What needs to be done >> Please retype the records below exactly, from the first line down to and including the line with "gap 5.524 eV".

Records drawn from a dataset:
DFT results

Compound	Space group	Case	experimental value	Method	Remark	Result
rock-salt AgCl	Fm-3m	at 2 GPa	AgCl (Fm-3m) at ambient pressure: band gap = 3.2 eV (indirect)	DFT (r2SCAN)	-	calculated VBM–CBM gap 1.42 eV
LiPb2Sn	Fm-3m, no. 225	-	-	DFT (r2SCAN)	-	minimum optical phonon frequency ω_min at the Γ point (imaginary modes negative) 47.35 cm-1
zinc-blende ZnSe	F-43m	+0.75% biaxial strain in the (001) plane	unstrained ZnSe (zincblende, F-43m): electron mass = 0.17 m_e (300 K, density-of-states)	PW91	-	average electron effective mass 0.09 m₀
ordered Si0.5Sn0.5	P63mc, no. 186	(0001) biaxial strain, ε = +0.75%	-	DFT (PBEsol)	without LO-TO splitting	highest Γ-point phonon frequency 336 cm-1
ordered Ga0.5Al0.5As	P3m1, no. 156	[0001] axis strained by +3.6%, remaining dimensions unchanged	-	DFT (PBEsol)	-	E(ε) − E(0) 13.08 meV atom⁻¹; σ_uniaxial (tensile > 0) 4.942 GPa
antifluorite Li2O	-	P = 2.5 GPa	-	DFT (PBEsol)	-	Poisson's ratio (Voigt–Reuss–Hill average) 0.178; aggregate compressional wave velocity V_P 9.638 km s⁻¹; transverse sound velocity v_t of the polycrystalline aggregate 6.032 km s⁻¹; Debye characteristic temperature from elastic data 996.8 K
WB	P-6m2, no. 187	-	-	DFT-LDA	-	DOS within ~0.2 eV of E_F 0.835 states/eV per atom; mean carrier speed at the Fermi energy 4.372 10⁵ m/s
hcp Re	-	(0001) biaxial strain, ε = +1.2%	unstrained Re (P63/mmc): volume = 14.71 Å³/atom (diffraction)	EAM (force field)	-	volume per atom 14.9 Å^3/atom
RuCuAl4	I422, no. 97	-	-	DFT (PBE)	-	DOS within ~0.2 eV of E_F 0.489 states/eV per atom
rutile SnO2	P42/mnm	-2% biaxial strain in the (001) plane	-	rigid-ion Morse (force field)	-	minimum optical phonon frequency ω_min at the Γ point (imaginary modes negative) 148.8 cm-1
AlBN2	R3m, no. 160	(0001) biaxial strain, ε = +1.6%	-	GW (G₀W₀@PBE)	-	calculated minimum direct band gap 5.524 eV
Ni3Si	Pm-3m, no. 221	-0.8% [110] uniaxial strain	unstrained Ni3Si (Pm-3m): band gap = 0 eV (metallic, no gap)	DFT (PBEsol)	-	calculated VBM–CBM gap 0.00 eV
TiNbC	P3m1, no. 156	-	-	DFT (PBE)	-	DOS within ~0.2 eV of E_F 0.999 states/eV per atom; mean carrier speed at the Fermi energy 2.547 10⁵ m/s
InB3P4	P-4m2, no. 115	-	-	DFT (PBEsol)	-	DOS within ~0.2 eV of E_F 0.096 states/eV per atom; Voigt–Reuss–Hill shear modulus 82.23 GPa; Young's modulus (Voigt–Reuss–Hill average) 203.7 GPa; elastic stiffness constant C11 233.9 GPa; elastic stiffness constant C12 66.93 GPa; elastic stiffness constant C13 78.40 GPa
BN	F-43m	-	BN (hexagonal (h-BN), P63/mmc): smallest direct gap = 6.45 eV (film, doped, 300 K, photocurrent excitation spectroscopy)	BLYP	-	calculated minimum direct band gap 8.807 eV
rocksalt BaS	Fm-3m, no. 225	(001) biaxial strain, ε = +1%	-	DFT (PBEsol)	-	Poisson's ratio (Voigt–Reuss–Hill average) 0.251; aggregate compressional wave velocity V_P 4.223 km s⁻¹; transverse sound velocity v_t of the polycrystalline aggregate 2.436 km s⁻¹; Debye characteristic temperature from elastic data 252.5 K
matlockite-type CaFCl	-	-	volume = 17.23 Å³/atom (diffraction)	DFT-LDA	-	volume per atom 15.8 Å^3/atom
Ni2AgIn	Fm-3m	-	-	DFT (PBE)	doubtful: it includes the strain energy of another functional's geometry	formation energy 0.04 eV/atom
ordered CdTe0.25Se0.75	Cm, no. 8	-	-	DFT (PBEsol)	-	density ρ 5.694 g/cm³; mean distance to the closest neighbouring atom 2.660 Å; lattice parameter a 16.18 Å; b lattice parameter 4.383 Å; c-axis length 7.570 Å; lattice parameter β (conventional cell) 117.9 °
Lu2ZrB6	R-3m	-	-	DFT (PBEsol)	-	calculated VBM–CBM gap 0.00 eV
double perovskite Ba2MgWO6	Fm-3m	-	-	DFT (PBEsol)	-	minimum optical phonon frequency ω_min at the Γ point (imaginary modes negative) 117.5 cm-1; average lattice thermal conductivity at room temperature 6.220 W m-1 K-1; average lattice thermal conductivity of the isotopically pure crystal at room temperature 6.290 W m-1 K-1
Ga2YN3	I-4m2	-	-	PET-OMAD-S (machine-learned potential)	-	compression modulus 148 GPa
TiTaW2	P4/mmm, no. 123	-	-	DFT (PBEsol)	-	compression modulus 233 GPa
ordered Mg0.5Zn0.5Se	P3m1, no. 156	-	-	SevenNet-l3i5 (machine-learned potential)	-	formation energy -0.97 eV/atom
wurtzite ZnO	P63mc	-1% biaxial strain in the (0001) plane	unstrained ZnO (wurtzite, P63mc): band gap = 3.38 eV	HSE06@PBE	-	calculated VBM–CBM gap 2.58 eV
WSi	Pm-3m, no. 221	-	-	PET-OMAD-S (machine-learned potential)	without LO-TO splitting	highest Γ-point phonon frequency 301 cm-1
Ti2CSn MAX phase	P63/mmc, no. 194	-2% [0001] uniaxial strain	-	DFT (PBEsol)	-	average strain perpendicular to the loading direction 0.449 %
ZrScNi4Si4	Cmmm, no. 65	-	-	DFT-LDA	-	volume per atom 13.1 Å^3/atom
ordered Ge0.75Si0.25	P3m1, no. 156	(0001) biaxial strain, ε = -3%	-	rSCAN	-	calculated minimum direct band gap 0.664 eV
hexagonal H2CdO2	-	-	-	PBE+D3(BJ)	-	hole conductivity effective mass (directional harmonic mean) 1.167 m₀; Voigt–Reuss–Hill shear modulus 23.08 GPa; Young's modulus (Voigt–Reuss–Hill average) 59.60 GPa; elastic stiffness constant C11 108.4 GPa; elastic stiffness constant C12 52.91 GPa
B2NP	P-4m2, no. 115	(001) biaxial strain, ε = -0.5%	-	DFT (PBEsol)	-	hole conductivity effective mass (directional harmonic mean) 0.294 m₀; Voigt–Reuss–Hill shear modulus 215.3 GPa; Young's modulus (Voigt–Reuss–Hill average) 498.9 GPa; elastic stiffness constant C11 538.6 GPa; elastic stiffness constant C12 55.02 GPa
HfRuTi2N4	P4mm, no. 99	-	-	DFT (PBE)	doubtful: it includes the strain energy of another functional's geometry	formation energy -1.13 eV/atom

Reply to the task >>
DFT results

Compound	Space group	Case	experimental value	Method	Remark	Result
rock-salt AgCl	Fm-3m	at 2 GPa	AgCl (Fm-3m) at ambient pressure: band gap = 3.2 eV (indirect)	DFT (r2SCAN)	-	calculated VBM–CBM gap 1.42 eV
LiPb2Sn	Fm-3m, no. 225	-	-	DFT (r2SCAN)	-	minimum optical phonon frequency ω_min at the Γ point (imaginary modes negative) 47.35 cm-1
zinc-blende ZnSe	F-43m	+0.75% biaxial strain in the (001) plane	unstrained ZnSe (zincblende, F-43m): electron mass = 0.17 m_e (300 K, density-of-states)	PW91	-	average electron effective mass 0.09 m₀
ordered Si0.5Sn0.5	P63mc, no. 186	(0001) biaxial strain, ε = +0.75%	-	DFT (PBEsol)	without LO-TO splitting	highest Γ-point phonon frequency 336 cm-1
ordered Ga0.5Al0.5As	P3m1, no. 156	[0001] axis strained by +3.6%, remaining dimensions unchanged	-	DFT (PBEsol)	-	E(ε) − E(0) 13.08 meV atom⁻¹; σ_uniaxial (tensile > 0) 4.942 GPa
antifluorite Li2O	-	P = 2.5 GPa	-	DFT (PBEsol)	-	Poisson's ratio (Voigt–Reuss–Hill average) 0.178; aggregate compressional wave velocity V_P 9.638 km s⁻¹; transverse sound velocity v_t of the polycrystalline aggregate 6.032 km s⁻¹; Debye characteristic temperature from elastic data 996.8 K
WB	P-6m2, no. 187	-	-	DFT-LDA	-	DOS within ~0.2 eV of E_F 0.835 states/eV per atom; mean carrier speed at the Fermi energy 4.372 10⁵ m/s
hcp Re	-	(0001) biaxial strain, ε = +1.2%	unstrained Re (P63/mmc): volume = 14.71 Å³/atom (diffraction)	EAM (force field)	-	volume per atom 14.9 Å^3/atom
RuCuAl4	I422, no. 97	-	-	DFT (PBE)	-	DOS within ~0.2 eV of E_F 0.489 states/eV per atom
rutile SnO2	P42/mnm	-2% biaxial strain in the (001) plane	-	rigid-ion Morse (force field)	-	minimum optical phonon frequency ω_min at the Γ point (imaginary modes negative) 148.8 cm-1
AlBN2	R3m, no. 160	(0001) biaxial strain, ε = +1.6%	-	GW (G₀W₀@PBE)	-	calculated minimum direct band gap 5.524 eV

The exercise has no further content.